Thinking outside of the box-hole

 Raise drilling seems to be the hot topic at the moment.

What was previously fairly staid technology has leaped ahead all of sudden, with innovation driving it push into areas which have never used the technique previously. 

In particular, there has been a serious shift to underground mining.

One of the newest developments on the block is Mancala’s mechanised vertical miner – the MVM1100.

In underground mines, a large number of short small diameter slot holes need to be excavated, the MVM1100 uses boxhole technology based on field proven pipe jacking methods to fulfill this fairly underserviced area.

Created in conjunction with German tunnelling firm Herrenknecht, the vertical miner was built as “we saw a need for a machine to carry out rises in underground mines which also eliminated the need for a person on site,” Mancala chief executive Martin Kyne told Australian Mining.

Typically, boxhole drilling sees an operator exposed to falling rocks during drilling.

One of the major safety features of this technology is its ability to drill ventilation shafts and ladderways instead of employing blasting methods or blind shaft drilling.

The need for this technology predominately came from Newcrest, for its Cadia gold mine, to help the miner with its block caving mining, with greater focus on safety following the recent Pike River coal mining accident.

Kyne explained that “essentially this technology is just pipejacking for a vertical miner, and from the technology side there is nothing revolutionary about it all, but it is a new application for it.

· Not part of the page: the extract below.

Machine-learning estimates for materials that may not exist.

We ran ML-r2SCAN on IrZn4C3 in P-3m1, no. 164 and found that its plasma frequency is 4.4 eV. We ran ML-r2SCAN on Sr2AuIn3 in Fmmm, no. 69 and found that its plasma frequency is 3.9 eV. We ran ML-r2SCAN on LiZn3 in Cmcm and found that its plasma frequency is 7.7 eV. When Sr2Au3In in Fmmm is calculated with ML-r2SCAN, the plasma frequency is 4.4 eV. When CaPt3Sb2 in C2/m is calculated with ML-r2SCAN, the plasma frequency is 3.1 eV. When Ru7Ir5 in Cmmm, no. 65 is calculated with ML-r2SCAN, the plasma frequency is 7.9 eV. When Mn3Al3FeSn in P63/mmc, no. 194 is calculated with ML-r2SCAN, the plasma frequency is 2.9 eV. We ran ML-r2SCAN on CaGaAgSn2 in I-4m2, no. 119 and found that its plasma frequency is 3.7 eV. We ran ML-r2SCAN on ZrRuB2 in Pnma, no. 62 and found that its plasma frequency is 2.2 eV. When Sr2PdAl in Pbcn, no. 60 is calculated with ML-r2SCAN+rVV10, the plasma frequency is 2.7 eV. When CsNa8I in R3m, no. 160 is calculated with ML-r2SCAN, the plasma energy ħω_p (r2SCAN) is 3.8 eV. When WC in P-6m2 is calculated with ML-r2SCAN, the plasma frequency is 3.2 eV. We ran ML-r2SCAN on Au3MgIn in Cmcm, no. 63 and found that its plasma frequency is 7.0 eV. We ran ML-r2SCAN+rVV10 on Ti2TaS6 in C2/m, no. 12 and found that its plasma frequency is 2.9 eV. When Mg2NbIr3 in Cmmm, no. 65 is calculated with ML-r2SCAN, the plasma frequency is 2.2 eV. We ran ML-r2SCAN+rVV10 on Ce3TiSb5 in P63/mcm and found that its plasma frequency is 2.6 eV. When La5RuGe2 in Pbam, no. 55 is calculated with ML-r2SCAN, the plasma frequency is 1.8 eV. When CrNi4Cu in P4/mmm is calculated with ML-r2SCAN, the plasma frequency is 4.0 eV. When Hf14In2CoPt35Rh7 in Cm, no. 8 is calculated with ML-r2SCAN, the plasma frequency is 2.4 eV. When InRePt4Au4 in P-3m1, no. 164 is calculated with ML-r2SCAN, the plasma frequency is 4.9 eV. We ran ML-r2SCAN on Ag3ZnO2 in P31m, no. 157 and found that its plasma frequency is 2.8 eV. We ran ML-r2SCAN on ScZrRuRh in Cm, no. 8 and found that its plasma frequency is 3.5 eV. When BaCa2Au in Cmcm is calculated with ML-r2SCAN, the plasma frequency is 2.5 eV. We ran ML-r2SCAN, from the Fermi surface on ZnCd2Sn9 in R3, no. 146 and found that its directionally averaged Drude plasma energy is 5.1 eV.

“You can use a raise bore machine and get similar results, but the mechanised vertical miners are able to do the same job safer and faster (compared to conventional systems), they can set up independently as the machine can tram about while remotely controlled and is able to be detached from the crawlers which typically move boxhole drills around the underground tunnels.”

This is what separates this 37 tonne machine from the pack.

It is able to drill slot hole diameters of up to one metre at lengths of up to 30 metres at inclinations of up to 30 degrees.

According to Mancala, by next year it will increase these capabilities to be to drill diameters of 1.5 metres and lengths of 69 metres.

It has a modular design and the cable and hose reel unit, transport system and power unit can be uncoupled for increased flexibility in compact work sites.

Its jacking frame provides a push force of approximately 2000kN, with its gripping unit stabilising the jacking frame and bracing itself against the roof and floor.

The hydraulic boxhole boring unit has a nominal cutting torque of 40kNm and its cutterhead rotates independently at the top of the drill pipe column, while its rotational speed and torque are adjustable via the control system.

It also features a skip, which allows discharged materials to be more easily handled and disposed.
A phase two model is in the wings and will come with a conveyor system to remove the ore.

The machine has already undergone months of testing at underground tunnels in Germany, and was commissioned last month.

According to Kyne it already meets New South Wales mining design guidelines.

Mancala is also reportedly developing a narrow vein miner.

Where this technology is really set to make an impact in hardrock mining is in its ability to fully tap the ore.

The drill works along the tunnel, drills a hole upwards into ore through to the next tunnel up, this shaft is then filled with paste or cement once the ore is removed.

The unit then leaves a space and repeats the process across the ore body.

Once this is done, and all the hollow vertical shafts have been filled, it comes back and drills into the spaces it previously left.

“It is an extremely precise unit, as the whole aim is to extract the ore with the least amount of dilution possible,” Kyne told Australian Mining.